*Actions to take*:
a) According to the passage on graph projection and PageRank, how many FRIEND_OF relationships are generated when a FRIENDS relationship exists between a pair of User nodes?
b) Determine whether each of the following statements agrees with the passage on graph projection and PageRank, answering yes or no and quoting the deciding words exactly: (i) the new graph contains only User nodes; (ii) the orientation given for FRIEND_OF in the call is 'UNDIRECTED'; (iii) the PageRank formula is discussed only after moving on.

*Extract provided*:
◆ ◆ ◆

Needless to say, we need to project the original graph into a new one where there are only User nodes, and if there is a FRIENDS relationship between a pair of User nodes, we generate 2 relationships of type FRIEND_OF in different directions. As an example, projecting that into a named graph:

CALL gds.graph.create(
'my-graph',
{
User: {
label: 'User'
}
},
{
FRIEND_OF: {
type: 'FRIENDS',
orientation: 'UNDIRECTED'
}
}
)

Before moving on, we take some time to discuss the PageRank formula. The original one is:

PageRank formula (Original)

But the formula used for PageRank implementation in Neo4j’s Graph Data Science Library is:

PageRank formula (GDS’s Implementation)

◆ ◆ ◆

*Data below*:

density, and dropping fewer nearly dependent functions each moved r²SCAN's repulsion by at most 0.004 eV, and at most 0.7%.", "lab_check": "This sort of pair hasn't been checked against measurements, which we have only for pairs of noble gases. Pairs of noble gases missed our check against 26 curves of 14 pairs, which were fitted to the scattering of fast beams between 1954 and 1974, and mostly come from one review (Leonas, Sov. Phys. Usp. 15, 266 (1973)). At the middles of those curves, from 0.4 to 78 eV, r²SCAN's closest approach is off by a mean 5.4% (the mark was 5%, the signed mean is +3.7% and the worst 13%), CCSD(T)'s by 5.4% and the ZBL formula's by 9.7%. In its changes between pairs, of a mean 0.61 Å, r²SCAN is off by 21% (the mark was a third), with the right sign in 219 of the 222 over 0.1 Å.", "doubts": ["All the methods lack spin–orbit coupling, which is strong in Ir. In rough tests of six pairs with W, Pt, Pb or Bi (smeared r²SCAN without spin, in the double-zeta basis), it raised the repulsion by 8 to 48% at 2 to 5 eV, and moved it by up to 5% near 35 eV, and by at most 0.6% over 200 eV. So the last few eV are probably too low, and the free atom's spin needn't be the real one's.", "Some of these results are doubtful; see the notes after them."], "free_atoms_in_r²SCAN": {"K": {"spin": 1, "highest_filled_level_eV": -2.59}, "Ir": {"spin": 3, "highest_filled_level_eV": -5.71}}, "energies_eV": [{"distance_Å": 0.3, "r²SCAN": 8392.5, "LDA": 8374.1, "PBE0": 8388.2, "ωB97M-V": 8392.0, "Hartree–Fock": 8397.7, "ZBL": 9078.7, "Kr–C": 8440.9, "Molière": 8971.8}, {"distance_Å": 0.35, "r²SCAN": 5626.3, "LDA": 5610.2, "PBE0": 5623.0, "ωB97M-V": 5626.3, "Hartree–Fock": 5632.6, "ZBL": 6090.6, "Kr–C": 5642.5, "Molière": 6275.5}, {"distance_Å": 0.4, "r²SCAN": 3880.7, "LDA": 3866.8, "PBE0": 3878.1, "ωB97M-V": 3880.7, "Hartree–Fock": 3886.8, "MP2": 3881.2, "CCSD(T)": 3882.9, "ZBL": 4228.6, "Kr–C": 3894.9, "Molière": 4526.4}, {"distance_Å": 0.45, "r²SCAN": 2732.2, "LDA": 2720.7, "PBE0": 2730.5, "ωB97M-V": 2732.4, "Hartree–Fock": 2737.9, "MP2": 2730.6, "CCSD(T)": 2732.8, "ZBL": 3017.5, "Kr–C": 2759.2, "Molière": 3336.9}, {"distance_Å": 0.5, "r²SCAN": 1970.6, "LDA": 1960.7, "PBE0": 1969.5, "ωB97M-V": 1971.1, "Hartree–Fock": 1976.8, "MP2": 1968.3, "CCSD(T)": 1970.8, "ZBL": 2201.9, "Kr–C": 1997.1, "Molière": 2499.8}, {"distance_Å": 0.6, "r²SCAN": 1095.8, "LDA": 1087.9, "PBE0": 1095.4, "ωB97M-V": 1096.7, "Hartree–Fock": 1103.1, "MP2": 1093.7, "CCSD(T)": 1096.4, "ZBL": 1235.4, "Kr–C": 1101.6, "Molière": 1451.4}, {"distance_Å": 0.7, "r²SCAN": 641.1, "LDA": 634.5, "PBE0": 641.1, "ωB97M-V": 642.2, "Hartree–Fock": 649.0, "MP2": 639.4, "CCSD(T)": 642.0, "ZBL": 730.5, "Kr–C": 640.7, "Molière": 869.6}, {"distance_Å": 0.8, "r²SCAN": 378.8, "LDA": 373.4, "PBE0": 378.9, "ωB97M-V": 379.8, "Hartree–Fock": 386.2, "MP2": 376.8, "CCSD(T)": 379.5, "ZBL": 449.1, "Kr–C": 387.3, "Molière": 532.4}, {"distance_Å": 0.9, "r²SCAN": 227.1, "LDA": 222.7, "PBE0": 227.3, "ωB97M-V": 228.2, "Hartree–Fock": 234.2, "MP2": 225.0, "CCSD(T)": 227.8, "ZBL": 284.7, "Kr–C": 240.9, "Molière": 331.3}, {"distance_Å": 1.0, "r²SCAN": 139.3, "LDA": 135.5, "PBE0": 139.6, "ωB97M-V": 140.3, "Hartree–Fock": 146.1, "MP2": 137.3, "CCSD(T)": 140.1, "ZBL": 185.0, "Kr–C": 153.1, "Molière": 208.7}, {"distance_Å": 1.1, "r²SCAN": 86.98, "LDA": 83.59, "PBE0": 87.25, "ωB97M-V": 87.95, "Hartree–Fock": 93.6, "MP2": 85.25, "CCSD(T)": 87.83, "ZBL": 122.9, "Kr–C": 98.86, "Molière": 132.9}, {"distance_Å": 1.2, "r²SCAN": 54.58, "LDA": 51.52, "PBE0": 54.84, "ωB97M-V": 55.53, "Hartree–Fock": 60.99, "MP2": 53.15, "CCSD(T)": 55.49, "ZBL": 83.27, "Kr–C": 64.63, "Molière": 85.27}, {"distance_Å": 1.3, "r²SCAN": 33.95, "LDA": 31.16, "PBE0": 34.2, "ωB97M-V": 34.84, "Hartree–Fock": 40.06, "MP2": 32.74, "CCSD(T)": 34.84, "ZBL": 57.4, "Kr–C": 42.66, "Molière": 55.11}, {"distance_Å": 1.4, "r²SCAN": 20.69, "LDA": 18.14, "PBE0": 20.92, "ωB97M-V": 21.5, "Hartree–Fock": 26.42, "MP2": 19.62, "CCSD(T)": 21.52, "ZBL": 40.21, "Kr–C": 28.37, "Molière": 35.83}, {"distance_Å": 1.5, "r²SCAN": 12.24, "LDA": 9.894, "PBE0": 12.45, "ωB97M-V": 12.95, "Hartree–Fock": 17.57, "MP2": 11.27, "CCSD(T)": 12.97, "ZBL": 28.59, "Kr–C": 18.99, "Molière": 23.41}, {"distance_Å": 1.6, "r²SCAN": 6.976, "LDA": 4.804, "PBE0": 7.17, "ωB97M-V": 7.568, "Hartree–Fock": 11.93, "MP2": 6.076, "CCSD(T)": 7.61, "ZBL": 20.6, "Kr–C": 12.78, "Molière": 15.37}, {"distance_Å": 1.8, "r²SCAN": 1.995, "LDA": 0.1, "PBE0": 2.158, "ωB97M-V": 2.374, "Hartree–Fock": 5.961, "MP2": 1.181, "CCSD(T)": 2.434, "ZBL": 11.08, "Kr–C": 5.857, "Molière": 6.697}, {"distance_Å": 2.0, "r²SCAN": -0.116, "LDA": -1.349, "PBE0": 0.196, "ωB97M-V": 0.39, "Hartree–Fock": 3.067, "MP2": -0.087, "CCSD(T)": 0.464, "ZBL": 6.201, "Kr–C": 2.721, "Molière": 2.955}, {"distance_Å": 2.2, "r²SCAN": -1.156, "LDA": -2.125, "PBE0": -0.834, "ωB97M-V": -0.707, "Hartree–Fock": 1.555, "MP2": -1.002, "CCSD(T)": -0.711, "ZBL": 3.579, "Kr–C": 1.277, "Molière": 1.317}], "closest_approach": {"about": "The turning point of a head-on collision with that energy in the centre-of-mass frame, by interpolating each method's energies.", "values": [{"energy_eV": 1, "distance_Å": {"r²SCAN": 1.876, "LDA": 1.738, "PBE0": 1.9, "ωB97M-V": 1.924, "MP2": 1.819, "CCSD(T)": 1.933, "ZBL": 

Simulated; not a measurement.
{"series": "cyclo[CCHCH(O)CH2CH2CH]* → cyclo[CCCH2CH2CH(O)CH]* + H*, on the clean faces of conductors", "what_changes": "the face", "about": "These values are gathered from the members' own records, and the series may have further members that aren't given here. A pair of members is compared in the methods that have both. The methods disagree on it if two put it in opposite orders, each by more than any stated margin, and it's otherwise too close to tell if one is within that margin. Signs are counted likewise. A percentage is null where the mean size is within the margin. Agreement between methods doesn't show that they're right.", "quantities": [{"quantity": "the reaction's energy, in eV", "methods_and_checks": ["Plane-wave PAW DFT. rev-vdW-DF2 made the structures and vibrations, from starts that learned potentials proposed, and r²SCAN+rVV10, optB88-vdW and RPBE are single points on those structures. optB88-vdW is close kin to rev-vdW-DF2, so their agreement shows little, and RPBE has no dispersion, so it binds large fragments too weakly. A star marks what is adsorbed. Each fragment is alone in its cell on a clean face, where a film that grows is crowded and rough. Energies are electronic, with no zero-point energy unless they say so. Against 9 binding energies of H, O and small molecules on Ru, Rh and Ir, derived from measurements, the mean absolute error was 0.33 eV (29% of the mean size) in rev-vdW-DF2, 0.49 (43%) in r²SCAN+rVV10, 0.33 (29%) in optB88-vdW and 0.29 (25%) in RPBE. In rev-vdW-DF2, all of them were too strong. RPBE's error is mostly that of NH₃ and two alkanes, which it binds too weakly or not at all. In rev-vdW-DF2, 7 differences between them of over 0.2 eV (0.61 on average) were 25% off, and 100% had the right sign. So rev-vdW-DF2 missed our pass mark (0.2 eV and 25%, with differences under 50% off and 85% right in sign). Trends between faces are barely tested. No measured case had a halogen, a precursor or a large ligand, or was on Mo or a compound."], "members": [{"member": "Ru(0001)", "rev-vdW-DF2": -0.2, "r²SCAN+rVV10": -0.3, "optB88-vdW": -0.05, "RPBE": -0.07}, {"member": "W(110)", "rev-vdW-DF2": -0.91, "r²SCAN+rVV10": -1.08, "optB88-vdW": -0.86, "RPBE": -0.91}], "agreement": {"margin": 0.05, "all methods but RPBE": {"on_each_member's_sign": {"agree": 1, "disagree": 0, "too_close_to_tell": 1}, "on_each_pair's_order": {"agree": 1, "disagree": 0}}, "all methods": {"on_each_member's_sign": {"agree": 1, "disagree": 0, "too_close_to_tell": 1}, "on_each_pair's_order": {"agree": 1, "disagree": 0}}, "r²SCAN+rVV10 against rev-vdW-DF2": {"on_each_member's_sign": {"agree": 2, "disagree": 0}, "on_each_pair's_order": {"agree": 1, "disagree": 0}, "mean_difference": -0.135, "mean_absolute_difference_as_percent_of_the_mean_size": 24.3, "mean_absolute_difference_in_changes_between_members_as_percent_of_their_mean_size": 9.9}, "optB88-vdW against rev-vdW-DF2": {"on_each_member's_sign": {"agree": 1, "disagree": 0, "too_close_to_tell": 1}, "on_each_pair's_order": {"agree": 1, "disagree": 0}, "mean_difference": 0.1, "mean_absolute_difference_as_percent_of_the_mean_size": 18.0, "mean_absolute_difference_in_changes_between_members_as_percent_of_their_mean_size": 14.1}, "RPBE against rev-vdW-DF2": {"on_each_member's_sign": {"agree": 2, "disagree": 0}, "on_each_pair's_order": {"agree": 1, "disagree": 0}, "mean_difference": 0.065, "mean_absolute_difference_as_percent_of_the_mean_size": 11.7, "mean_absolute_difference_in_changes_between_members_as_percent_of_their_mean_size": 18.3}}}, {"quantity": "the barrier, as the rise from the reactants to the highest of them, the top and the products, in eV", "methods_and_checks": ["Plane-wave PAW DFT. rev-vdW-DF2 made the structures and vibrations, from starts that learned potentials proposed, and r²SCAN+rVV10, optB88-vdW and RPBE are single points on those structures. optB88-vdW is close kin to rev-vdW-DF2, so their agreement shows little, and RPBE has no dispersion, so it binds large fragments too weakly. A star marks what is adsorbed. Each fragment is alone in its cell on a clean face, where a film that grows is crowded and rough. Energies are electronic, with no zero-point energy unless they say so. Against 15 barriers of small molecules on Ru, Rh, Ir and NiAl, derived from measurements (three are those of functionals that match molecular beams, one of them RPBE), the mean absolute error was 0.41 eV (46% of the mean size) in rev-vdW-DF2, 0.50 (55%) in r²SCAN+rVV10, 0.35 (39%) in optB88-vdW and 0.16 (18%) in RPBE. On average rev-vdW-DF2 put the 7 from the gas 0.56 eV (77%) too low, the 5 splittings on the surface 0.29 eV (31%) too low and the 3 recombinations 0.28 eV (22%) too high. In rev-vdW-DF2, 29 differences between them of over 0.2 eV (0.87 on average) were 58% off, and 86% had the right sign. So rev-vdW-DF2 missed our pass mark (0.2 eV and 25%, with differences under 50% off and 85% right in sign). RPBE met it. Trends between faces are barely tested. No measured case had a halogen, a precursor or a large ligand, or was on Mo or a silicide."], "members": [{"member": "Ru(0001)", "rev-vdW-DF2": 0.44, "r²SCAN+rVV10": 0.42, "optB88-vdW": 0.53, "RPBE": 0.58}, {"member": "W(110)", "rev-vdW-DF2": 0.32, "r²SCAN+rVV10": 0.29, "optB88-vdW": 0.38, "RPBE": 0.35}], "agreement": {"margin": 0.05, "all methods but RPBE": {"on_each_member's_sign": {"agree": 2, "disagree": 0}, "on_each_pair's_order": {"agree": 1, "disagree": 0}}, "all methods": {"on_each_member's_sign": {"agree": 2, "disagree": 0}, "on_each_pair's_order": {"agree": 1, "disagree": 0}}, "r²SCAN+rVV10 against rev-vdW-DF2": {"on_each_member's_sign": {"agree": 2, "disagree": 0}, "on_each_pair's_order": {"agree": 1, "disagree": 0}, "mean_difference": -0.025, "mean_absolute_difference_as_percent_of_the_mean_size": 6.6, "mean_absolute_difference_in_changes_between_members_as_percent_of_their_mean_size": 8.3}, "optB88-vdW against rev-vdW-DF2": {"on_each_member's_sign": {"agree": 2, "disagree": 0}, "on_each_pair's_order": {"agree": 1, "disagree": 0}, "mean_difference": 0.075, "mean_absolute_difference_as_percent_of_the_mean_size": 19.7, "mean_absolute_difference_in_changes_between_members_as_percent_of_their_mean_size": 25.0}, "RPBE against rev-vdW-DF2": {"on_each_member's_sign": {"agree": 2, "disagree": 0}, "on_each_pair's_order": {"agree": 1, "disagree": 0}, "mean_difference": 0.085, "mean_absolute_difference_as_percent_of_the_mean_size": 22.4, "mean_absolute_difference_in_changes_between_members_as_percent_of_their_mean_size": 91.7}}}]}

◆ ◆ ◆

*Answer set*:
a) Two, in different directions.

b) (i) Yes: "a new one where there are only User nodes". (ii) Yes: "orientation: 'UNDIRECTED'". (iii) No: "Before moving on, we take some time to discuss the PageRank formula."